False alerts and dashboard 503 errors
Incident Report for Dead Man's Snitch
Resolved
All systems are green. We've migrated all processing back to Heroku as they have resolved their upstream issue.

Our processing system should have recovered more quickly than it did and we're investigating a possible fix for that.
Posted Sep 27, 2021 - 08:55 EDT
Update
Routing issues with the API and Dashboard appear to be mostly resolved. We are migrating some check-in processing back to Heroku and will continue to monitor the situation.
Posted Sep 27, 2021 - 08:10 EDT
Monitoring
Our check-in workers have caught up on all pending check-ins and alerts should be accurate going forward.

Our main goal has been to get alerting and check-in processing back online. Heroku continues to experience issues with dynos and routing requests. We've worked around the dyno issues by temporarily moving check-in processing to hosts on EC2.

We monitoring check-in process and Heroku's status and will update once we consider the issue fully resolved.
Posted Sep 27, 2021 - 05:57 EDT
Update
We've worked around the issues with check-in processing and are currently working through the backlog of pending check-ins in the queue.

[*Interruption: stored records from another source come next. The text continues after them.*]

First-principles data

binary-encounter-Bethe (BEB) theory on Hartree-Fock orbitals with an ωB97M-V threshold gives gaseous In(allyl)Me2 (name: (allyl)dimethylindium) (remark: not checked against measurements) a peak electron-impact total ionization cross section (TICS) of 17.7 Å² and an electron energy E_max at peak ionization cross section of 73 eV.
binary-encounter-Bethe (BEB) theory on Hartree-Fock orbitals with an ωB97M-V threshold predicts that gaseous Cu(OMe)2 (name: dimethoxocopper) (remark: not checked against measurements; its ionization threshold is unsure; Hartree-Fock's electronic state may differ from DFT's) has a peak electron-impact total ionization cross section (TICS) of 11.5 Å² and an electron energy E_max at peak ionization cross section of 90 eV.
binary-encounter-Bethe (BEB) theory on Hartree-Fock orbitals with an ωB97M-V threshold predicts that gaseous ReO2Cl (name: chlorodioxorhenium) (remark: not checked against measurements; Hartree-Fock's electronic state may differ from DFT's) has a peak electron-impact total ionization cross section (TICS) of 9.21 Å² and an electron energy E_max at peak ionization cross section of 88 eV.
binary-encounter-Bethe (BEB) theory on Hartree-Fock orbitals with an ωB97M-V threshold predicts that gaseous ZnH(NEt2) (name: (diethylamido)hydridozinc) (remark: not checked against measurements) has a peak electron-impact total ionization cross section (TICS) of 16.1 Å² and an electron energy E_max at peak ionization cross section of 78 eV.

* Bi$_2$In$_2$Se$_3$ (space group R-3m): r2SCAN+rVV10 net moment 0.00 μB/atom
* AgHgSbI$_6$ (space group R3): r2SCAN+rVV10 net moment 0.00 μB/atom
* Lu$_3$H (space group R3m): DFT-PBE net moment 0.17 μB/atom
* CaCoGe2 (space group Cmcm): DFT-PBEsol net moment 0.00 μB/atom
* LiAsF$_6$ (space group R-3): r2SCAN+rVV10 net moment 0.00 μB/atom
* Ba2Ta2O7 (space group Cmcm): r2SCAN+rVV10 net moment 0.00 μB/atom
* Cs$_3$BeH$_5$ (space group I4/mcm): r2SCAN+rVV10 net moment 0.00 μB/atom
* KBeB$_3$C$_2$ (space group P2$_1$2$_1$2$_1$): r2SCAN+rVV10 net moment 0.00 μB/atom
Task: estimate the r²SCAN result for AsP₇Sr₅ (No. 8).
Answer: d_avg (Sr site to first-shell neighbours) 3.204 Å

Calculated properties

* (11-20)-oriented Na<sub>2</sub>ClBr surface [R-3m], 4.0 Å thin film: HSE06@PBE calculated smallest direct gap 5.331 eV
* In<sub>3</sub>Ni<sub>2</sub>, (0001) slab, thickness: approx. 10 Å: DFT-LDA work function 4.37 eV
* SrCsBr<sub>2</sub>Cl [Pm]: PET-MAD-S 1.6 (machine-learned potential) volume 40.5 Å³ per atom
* (1 1 0)-oriented CoMnTaSc surface [P4mm], 4.3 Å thin film: GGA-PBEsol (remark: doubtful) calculated band gap 0.00 eV
* (11-20)-oriented InScN<sub>2</sub> surface [R-3m], 4.9 Å thin film: PET-OMat-S (machine-learned potential) surface energy 2.06 J/m²
* BAs [P63/mmc], sheet, 4 layers: DFT-LDA (remark: doubtful) work function 5.23 eV
* ZnO [P42/mnm], (100) surface, 5.5 Å film: HSE06@PBE calculated band gap 3.23 eV [measured: bulk ZnO (hexagonal): band gap 3.3 eV (298 K, direct, approximate)]
* HfZrS2Se2 [P-3m1], neutral S vacancy, 24-atom cell, from the pure elements: PBE+D3(BJ) formation energy 3.99 eV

Calculated properties

Compound  Symmetry  Theory  Remark  Result
ordered In0.75Ga0.25N  Cm  PBE  without LO-TO splitting  highest optical phonon frequency at Γ 581 cm⁻¹
NaPt2S3 (sodium platinum sulfide)  R-3m  MACE-MPA-0 (machine-learned potential)  -  elastic modulus C44 4.52 GPa; Voigt-Reuss-Hill Poisson ratio ν_VRH 0.358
DFT results

Compound, Space group, Case, Functional, Result
Pd7Te, Fm-3m, "v_{Te}^{0} defect, 32-atom simulation cell", HSE12s, density of electronic states g(E) within roughly 0.4 eV on either side of the Fermi level 1.019 states/eV per atom
K2CdGeO4, I-4, "(100) surface, 11.8 Å film", DFT-r2SCAN, mean distance to the closest neighbouring atom 2.026 Å; slab thickness between the outermost nuclei 10.33 Å; shortest interatomic contact 1.703 Å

Calculated properties

Task: estimate the rev-vdW-DF2 result for the BH2/Mo(110) adsorption system.
Answer: net charge of the adsorbed species by Bader analysis -0.70 e, ΔΦ upon adsorption (1 adsorbate per 1.12 nm²) -0.07 eV and top harmonic vibrational frequency of the adsorbed species 2253 cm^-1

Calculated properties

HSE06 on r2SCAN geometries gives InGaZnO4 (space group R3m) doped with 1.4×10²¹ cm⁻³ Nb on 11.1% of the In sites (Ga/Zn layer-ordered crystal, periodic neutral dopants on C_s sites, pristine r2SCAN cell, no SOC) (remark: not checked against measurements; another form is close in energy, and other methods may prefer it) a mean energy of the lowest minority-spin Nb d level in the conduction band (above the valence band edge) of 5.03 eV, a bottom of the lowest minority-spin Nb d level in the conduction band (above the valence band edge) of 4.94 eV, a top of the lowest minority-spin Nb d level in the conduction band (above the valence band edge) of 5.12 eV, a filling of the lowest minority-spin Nb d level in the conduction band of 0.0 % and a share on Nb of the lowest minority-spin Nb d level in the conduction band of 71 %.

First-principles data

According to MACE-MPA-0 (machine-learned potential), TaRuSi (Cmcm) has a formation energy from the elements of -0.55 eV atom⁻¹.
At the PBEsol level, AlGaTi₁₀ (C2/m) shows a formation energy from the elements of -0.19 eV atom⁻¹.
According to r2SCAN, In₂S₄Te (I4/m) has a formation energy from the elements of -0.52 eV atom⁻¹.
At the HSE06 level, CsF₃K₂ (P3̄m1) shows a formation energy from the elements of -2.75 eV atom⁻¹.
At the MACE-MPA-0 (machine-learned potential) level, LuTaN2O (Pmc21) shows a formation energy from the elements of -2.02 eV atom⁻¹.
At the PBEsol level, CsTe₂Y (P6₃/mmc) shows a formation energy from the elements of -1.40 eV atom⁻¹.
According to optB86b-vdW, La₂N₂Zn (I4/mmm) has a formation energy from the elements of -1.14 eV atom⁻¹.
According to r2SCAN+D4, As₂OSe₂ (P2₁) (remark: doubtful: it includes the strain energy of another functional's geometry) has a formation energy from the elements of -0.49 eV atom⁻¹.
At the MS-PBEl level, TiTaRe2Mo4 (R-3m) (remark: doubtful: it includes the strain energy of another functional's geometry) shows a formation energy from the elements of -0.17 eV atom⁻¹.
At the LAK level, IrNi₂Sr₂ (Immm) (remark: doubtful: it includes the strain energy of another functional's geometry) shows a formation energy from the elements of -0.11 eV atom⁻¹.
According to PBEsol, AlTa₂Zn (I4/mmm) has a formation energy from the elements of -0.10 eV atom⁻¹.
At the SOGGA level, CoNiAu2Sn8 (I4/mmm) shows a formation energy from the elements of -0.19 eV atom⁻¹.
gaseous RuBr(CO)4, name: bromotetracarbonylruthenium by ωB97M-V//ωB97X-D3(BJ) → spin multiplicity of the ground state 2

C20H16Br2 (P-1), under biaxial strain of +1.6% in the (001) plane by r²SCAN+rVV10 (remark: doubtful) => mean electron effective mass 1.63 m_e
MnFe3Ga4 (P4/mmm) by AM05 => density of states within about 0.2 eV of the Fermi level 0.978 states/eV per atom, spin polarisation near the Fermi level -64.87 %, largest spin moment on one atom 2.214 μB
ordered Ga0.2Al0.8N (I4/m) by mBJ => calculated band gap 4.8 eV
WZrSiGe3 (C2) by PBEsol => formation energy -0.3 eV/atom
CIF3 (Cmc2_1), under biaxial strain of +0.75% in the (010) plane by HSEsol => calculated band gap 4.7 eV
Mg6SnSiNF (F-43m) by PET-MAD-S 1.6 (machine-learned potential) (remark: without LO-TO splitting) => highest zone-center phonon frequency 548 cm-1
Sr2UCdO6 (Fm-3m) by HSE06 => volume 15 Å³/atom
trigonal BaSi2 by HSE06 (remark: doubtful: it includes the strain energy of another functional's geometry) => formation energy -0.4 eV/atom; vs measured: BaSi2 (Pnma): formation enthalpy = -140 kJ/mol (powder, Knudsen effusion vapour pressures)
RuCo3CuAl3 (P4mm) by HSE06 => density of states within about 0.2 eV of the Fermi level 0.281 states/eV per atom, spin polarisation near the Fermi level -9.49 %, largest spin moment on one atom 2.174 μB
Cr2Ni2AgAu3 (Fmmm), on the lattice of Cr2Pd2AgAu3 by rVV10 => density of states within about 0.2 eV of the Fermi level 0.777 states/eV per atom, spin polarisation near the Fermi level 73.99 %, largest spin moment on one atom 3.550 μB
CsAsO2 (P3_121) by LDA => calculated band gap 1.7 eV
ilmenite-type MgGeO3, +1% uniaxial deformation along [0001], cell otherwise fixed by PBEsol => mean electron effective mass 0.33 m_e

Calculated properties

We ran r²SCAN on PtCo₅MoTa [P4/mmm, No. 123] (in the TaMoCo₅Ni lattice) and found that its theoretical band gap is 0.00 eV.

It doesn't appear our check-in receiver was impacted by the outage, just the workers that process the check-ins.
Posted Sep 27, 2021 - 05:44 EDT
Identified
We've temporarily disabled alerting as we investigate a way to work around the upstream issues.
Posted Sep 27, 2021 - 04:48 EDT
Investigating
We're currently investigating issue affecting check-in processing and dashboard availability. We believe these are related to two major issues affecting our hosting provider (Heroku) and are currently investigating.

https://status.heroku.com/incidents/2361
https://status.heroku.com/incidents/2362
Posted Sep 27, 2021 - 04:04 EDT
This incident affected: Snitch Check-in Processing, Management Portal, and API.